Album: opus spongebobicum
Author: Stephen Fruitman
Publication: sonomu (source)
Date: 10/09/2008

Frank Rothkamm has been an avant-garde pianist since his childhood in Germany. Now he is a bicoastal American with repetitive strain injury who also accepts commissions for commercials, video games and movie trailers.

I am unfamiliar with any of his previous work but am informed that it always has a conceptual framework. This is obvious here where, without cracking a smile, Rothkamm pays tribute to a Saturday morning cartoon favourite of the latest generation of toddlers, Spongebob Squarepants.

With all the seriousness in the world and making all kinds of gestures hinting at both classical styles from romanticism to modernism and great pianists from Horowitz to Richter, Rothkamm is playing for laffs. Playing very well indeed, for the joke would not work unless the teller knew what he was doing. Rothkamm´s "40 variations of the secret formula" behind the charcter are explicated further in the dense liner notes, yet another nod to the code of "serious" music - all that´s missing is that the notes appear in French and German as well as English, as is the custom.

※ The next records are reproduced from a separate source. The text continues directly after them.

First-principles data

amorphous In-Ga-Zn oxide (In:Ga:Zn = 4:2:3), Zn atom (bonded to 4 O at 1.92 to 2.02 Å), defect-free, quenched sample 4 | LAK on r2SCAN geometries (remark: such values missed their lab check; a learned potential made the glass) | C_Q (e²qQ/h) of ⁶⁷Zn: 36.0 MHz
monoclinic hafnium oxide [P2₁/c, #14], Ru on the Hf site (RuHf), charge -1, spin 1/2, about C1 symmetry, nucleus: Hf with 7 O at 2.04 to 2.24 Å, 3.15 Å from the atom with the most spin | r2SCAN on HSE06 geometries | site spin magnetisation (Voronoi-cell integration): 0.001 electrons
clean Si(001)-(2×1), reaction SiH3Cl(g) → SiH2Cl* + H* (dissociative adsorption; SiH2Cl goes to the Ge atom and H to the Si atom) at the two atoms of one dimer (bare Si and bare Ge), surface cell area 2.36 nm² | HSE06-D3(BJ)//r2SCAN+rVV10 (remark: r2SCAN+rVV10 missed its lab check on barriers) | ΔE‡ (from the adsorbed state): 0.31 eV | TS energy vs. separated reactants: -0.29 eV | activation energy for the back reaction: 1.85 eV
4H-SiC (P63mc) with As on 2.08% of the C sites (1.0×10²¹ cm⁻³), periodic array of neutral dopants, site beside 4 Si (hexagonal), at the undoped r2SCAN lattice, site symmetry 3m, no spin-orbit coupling | LAK on r2SCAN geometries (remark: not checked against measurements; another form is close in energy, and other methods may prefer it; the Fermi level is uncertain) | EF relative to the CB edge: 0.297 eV
bare Mo(110) surface relative to amorphous SiO₂ with 4.1 OH nm⁻², initial uptake of HfCl4 with no inhibitor, P_prec = 10 Pa | transition-state theory on r2SCAN+rVV10 (no better than guessing on published processes) (remark: this method missed its lab check on sticking probabilities; first steps on ideal surfaces, not a film's selectivity; one patch of a glass that a learned potential made; the slab has a lower form; this approach missed its lab check on selectivity; uptake on Mo(110) may be too high) | log10 of the relative uptake rate on Mo(110) versus SiO₂ at 150 °C: 0.0 | log10 of the relative uptake rate on Mo(110) versus SiO₂ at 250 °C: 0.0 | log10 of the relative uptake rate on Mo(110) versus SiO₂ at 350 °C: 0.0
BN [F-43m], interstitial Zr, in the lowest form on its migration path | HSE06 (remark: not checked against measurements) | relaxation volume (charge state +2, electron reservoir at the VBM): 26.8 Å³ | relaxation volume for q = +2, EF at the CBM: 27.8 Å³
TaN(001)/a-HfO₂/TaN(001) stack, O atom (bonded to 4 Hf at 2.12 to 2.29 Å; 4.1 Å into the amorphous HfO2 from the electrode's outer plane) in a stack | PBEsol ΔSCF on r2SCAN geometries (remark: atoms' shifts narrowly missed their lab check; one small model of the interface; the shift's zero is unsure by a few tenths of an eV) | O 1s XPS chemical shift referenced to the average binding energy of amorphous HfO₂ sites 3 to 5.5 Å from the metal: 0.28 eV | initial-state O 1s CLS relative to the average line 3 to 5.5 Å into the amorphous HfO₂ from the metal: 0.32 eV | O 1s binding-energy shift due to final-state effects (reference: average line in amorphous HfO₂, 3 to 5.5 Å from the metal): -0.04 eV
substitutional chlorine impurity (Cl_O) in an amorphous oxide of In and Ga in the atomic ratio 1:5, charge +1, as a chloride ion, with Cl bonded to In at 2.51 Å, Ga at 2.51 Å | r²SCAN (remark: a learned potential made the glass) | highest harmonic vibrational frequency of the defect atoms (host fixed): 258 cm-1 | Bader charge of that Cl: -0.63 e
amorphous phase of In-Ga-Zn-O with 3:1:1 cation stoichiometry, Ga atom (with a share of the trapped electrons; neighbours O at 1.87, 1.87 and 1.92 Å; nearest metal Zn at 2.33 Å; 3.32 Å from the defect) at interstitial H (charge -1; as a hydroxyl; nearest metals In at 2.6 Å, In at 2.6 Å, In at 3.2 Å, Ga at 3.3 Å and Zn at 3.7 Å) | LAK ΔSCF on r2SCAN geometries (remark: not checked against measurements; a learned potential made the glass; metals trap two of the electrons, and in HSE06 such forms are almost never as stable as charge +1; without the cell's charged background, about 0.2 eV higher per unit of positive charge) | ΔBE(Ga 2p) relative to the Ga mean in the defect-free film: -0.84 eV
WF₆ on bare C-type (bixbyite) In₂O₃(111), non-dissociative adsorption, θ = 0.56 nm⁻² | r2SCAN+rVV10 (remark: not checked against measurements; at best metastable, as a reacted form is lower in r2SCAN+rVV10) | electronic adsorption energy ΔE_ads, exothermic negative: -2.04 eV
bare Ir(111), F atom (bonded to Ir of the surface) of reacted SF4 (split into F3S (on Ir) and F (on Ir)), coverage 0.98 per nm² | RPBE ΔSCF on r2SCAN+rVV10 geometries (remark: its lab check passed, but had no case like this; other products may be lower) | Fermi-referenced F 1s XPS binding energy calibrated to a single measured peak: 681.82 eV
free-standing wz-ZnO(0001) (bulk space group P6_3mc, thickness of 4 cation layers), 2×2 supercell, 2 OH⁻ adsorbed on the positive surface and as many H⁺ on the negative surface per 36 Å² cell | r2SCAN on r2SCAN+rVV10 geometries (remark: not checked against measurements; sensitive to the arrangement of H) | E_vac(P+ face) − E_vac(P− face): -0.74 eV
single Nb atom on free-standing graphene with a three-atom vacancy | rev-vdW-DF2 on r2SCAN+rVV10 geometries (remark: the same calculation in r2SCAN+rVV10 missed its lab check) | depth of the deepest binding site below the free-atom energy (positive if bound): 9.25 eV | saddle-point energy for passing through, measured from the free-atom limit: -9.24 eV | energy at the most stable site relative to an adatom on the pristine sheet: -7.78 eV | energy difference between the penetration transition state and an adatom on the pristine sheet, positive if the transition state is higher: -7.77 eV
β-Si3N4(0001) with 6.0 NH2 and 6.0 NH per nm², surface N atom (bonded to 2 H and Si, and to Al of the adsorbate; donating an H bond to N; level with the adsorbate-free surface's top heavy atom; one of 2 alike) beside the adsorbed product of the step N-H* + AlEt3 → N-AlEt2* + C2H6, coverage 0.67 per nm² | r2SCAN ΔSCF on r2SCAN+rVV10 geometries (remark: its lab check passed, but had no case like this; the product may have lower forms) | N 1s XPS binding energy referred to the vacuum level of the surface before adsorption and calibrated to a single measured peak: 402.50 eV | ΔBE(N 1s) vs. the substrate peak: 2.08 eV | N 1s initial-state shift vs. the substrate line: 1.30 eV | ΔBE_final(N 1s) vs. substrate peak: 0.78 eV
Ir_2 cluster on α-cristobalite SiO₂(101) (2.4 OSiMe3/nm², 2.4 OH/nm²), unreacted with the surface | rev-vdW-DF2 (remark: the same calculation in r2SCAN+rVV10 missed its lab check; may include a change of the surface itself; an atom lies within the surface; rests on an intact structure that is metastable against reacting with the surface) | energy of the heaped or upright form less the flat-lying form: -0.06 eV
a vacancy of Se beside a vacancy of Se in the same plane in free-standing monolayer InSe | dielectric-dependent range-separated hybrid r2SCAN (remark: such values missed their lab check) | (0/1−) CTL above the VBM: 2.13 eV | (0/1−) CTL below the CBM: 1.04 eV | defect level ε(0/-1) with respect to the vacuum level: -4.81 eV | (1−/2−) CTL above the VBM: 3.02 eV | (1−/2−) CTL below the CBM: 0.16 eV | defect level ε(-1/-2) with respect to the vacuum level: -3.93 eV
H-terminated Si(111) (one H per surface Si atom), etch step (*Si)GeH(OH)2 + HCl(g) → *SiH + GeHCl(OH)2(g) (HCl breaking the last Ge-Si back bond), 1.15 nm² supercell | r2SCAN+rVV10 (remark: its k-points omit Γ, so the gap may be too wide) | position of the slab's lowest empty electronic level after the step and loss of any gaseous product (vacuum level set to zero): -3.62 eV
OSG (SiCOH) with a Si-CH₂-Si to Si-O-Si ratio of 1:3 (Si₃₂C₁₆O₄₈H₃₂ cell), reaction Si-O + NH3 → Si-NH2 + H-O of one molecule with one Si-O bond, at the saddle point, for one site chosen for a low-lying TS (bond length 1.62 Å, attacked Si neighbors: 4 O, leaving O neighbors: 2 Si, Si–O–Si angle: 162°) | r2SCAN+rVV10 (remark: the glass is a bond-switching model) | imaginary frequency (rest of the glass fixed): 224 cm-1 | d(Si–O) between the attacked and leaving atoms: 2.47 angstrom | d(Si–N) between the attacked atom and the N from the molecule: 1.85 angstrom | N–H distance (N from the molecule, H the transferred atom): 1.08 angstrom | r(leaving O···transferred H): 1.55 angstrom
a free-standing (011) film of 12 cation layers cut from polar orthorhombic (Pca21) ZrO2, polar axis c, with 3 H2O taken up on each face and 1 × (H⁺ taken off on the positive face and H⁺ added on the negative face) per 38 Å² cell | r2SCAN+rVV10 (remark: not checked against measurements) | ECN of cation layer 7 from the P+ surface: 6.8 | ECN of cation layer 8 from the P+ surface: 6.8 | ECN of cation layer 9 from the P+ surface: 6.8 | ECN of cation layer 10 from the P+ surface: 6.7 | ECN of cation layer 11 from the P+ surface: 6.7 | ECN of cation layer 12 from the P+ surface: 6.4
aqueous reaction SiF2(NH2)(N(SiH3)2) + H3PO4 → SiF2(NH2)(OP(O)(OH)2) + SiH3(NHSiH3), in pure water, 1 M undissociated molecules, continuum solvation only | PBE0-D3(BJ)/SMD//B3LYP-D4 (remark: checked against only a few measurements) | change in Gibbs energy on reaction at 25 °C: -25.4 kJ mol⁻¹
molybdenum (Mo) [Im3̄m, #229], (100)-oriented surface, non-reconstructed | r2SCAN+rVV10 on rescaled PBEsol geometries (remark: not checked against measurements) | surface formation energy: 3.85 J/m^2; vs measured: Mo (bcc, Im-3m): mean surface energy 2.2 J/m²
a-InGaO (In:Ga = 3:1), In atom (neighbours O at 2.03, 2.09, 2.13 and 2.24 Å; nearest metal In at 2.90 Å; 2.02 Å from the defect) at an O vacancy holding one H (charge 0; as H on metal; the missing O was bonded to 2 In and 1 Ga; nearest metals In at 2.0 Å, In at 2.1 Å, In at 3.4 Å, In at 3.5 Å and In at 3.7 Å) | HSE06 on r2SCAN geometries (remark: not checked against measurements; a learned potential made the glass; this method's Ga and In couplings were 30 to 70% too small in two measured radicals; the isotropic part lacks core polarization; this form is never the stable one in HSE06) | isotropic part of the ¹¹⁵In hyperfine tensor: 1489 MHz | principal hyperfine parameter Aii of ¹¹⁵In (smallest in magnitude): 1419 MHz | ¹¹⁵In hyperfine coupling tensor principal component (intermediate in magnitude): 1424 MHz | principal hyperfine parameter Aii of ¹¹⁵In (largest in magnitude): 1623 MHz
midpoint configuration between AbC AcB and AbC BaC in antiparallel-stacked bilayer SnS₂, registry given bottom first, anions in caps | optB86b-vdW (remark: not checked against measurements; sensitive to the choice of valence shells) | stacking energy ΔE_stack relative to the AbC AcB registry: 18.84 meV per unit cell | perpendicular distance between facing atomic planes of neighbouring layers: 3.090 angstrom
Si dangling bond (backed by three O) with added H near the interface of SiO2 on Si(001) (model 4), 3.3 Å into the a-SiO₂ from interface 1 | r²SCAN (remark: one site in one model; its depth differs with its charge; a lower structure may be missing; the same calculation in HSE06 missed its lab check) | energy of passivation with H₂ molecules as the source or sink of atoms (EF midway between the Si VBM and CBM, negative if exothermic): -1.82 eV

There is of course a serious side, too - Rothkamm is toying with the idea of homo ludens, or "playful man". Grown-ups are directed and do work, children are blissfully aimless and just want to have fun - which is of greater value, and what kind of value? And to repeat, first and last Rothkamm is an excellent pianist who takes his comedy seriously. There are no squeals or bicycle wheels, just strong, intense and emotive playing.